Remembering 9-11
I was in Vietnam when my mom called. She asked me, “Haven’t you heard what happened?” I replied, “No.” She said, “The terrorists crashed airplanes into two tall buildings in New York.” I was numbed and devastated. I couldn’t recall what we talked about after that.
Then it was all over newspapers and TVs in Vietnam. It was the topic at restaurants and coffee shops. I listened to family, friends, and strangers talking about it, but I had nothing to say. I was in my homeland, and yet I missed my home in America. Even though I just went back to Vietnam for the first time since I migrated to the U.S. a decade earlier, I wanted to go home to America to grieve with my fellow Americans.
A few months before the tragic attack, I graduated from college, but couldn’t find a job in web design. I took a trip back to Vietnam to see my dad and to see if I could make a change with my life. The 9-11 tragedy made me realize that I was an American. Vietnam had become my past. America was where my heart was. I went back to America to start my career and my life.

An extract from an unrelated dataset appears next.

Crystal	Space group	Functional	Remark	Result
Ge10 La1 Mn2 Ni24 Ru4	I4/m, tetragonal	ML-r2SCAN	-	plasma frequency 2.12 eV
ZrIr<sub>2</sub> in contact with β-Ga<sub>2</sub>O<sub>3</sub>(100)	-	ML-r²SCAN with HSE06 band edges	this method failed a lab check	Schottky barrier to the conduction band 0.28 eV
KBaH3	Pm-3m	ML-HSE06	-	predicted electronic band gap 3.08 eV
O8 Sn1 Ta2 Ti1	Cmmm, orthorhombic	ML-r²SCAN+U	without LO-TO splitting	highest Γ-point phonon frequency 834 cm^-1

Twenty years have gone by, but the memories will always remain. We will never forget the deadliest terrorist attack on our soil. It broke us, but also brought us together and made us stronger as a nation. Our skin color and our political view didn’t matter. We were the United States of America.
Unfortunately, we’re now deeply divided as if we’re living in the same place but in a different universe. I hope that the twentieth anniversary of this tragic event reminds us that we can still come together despite our differences.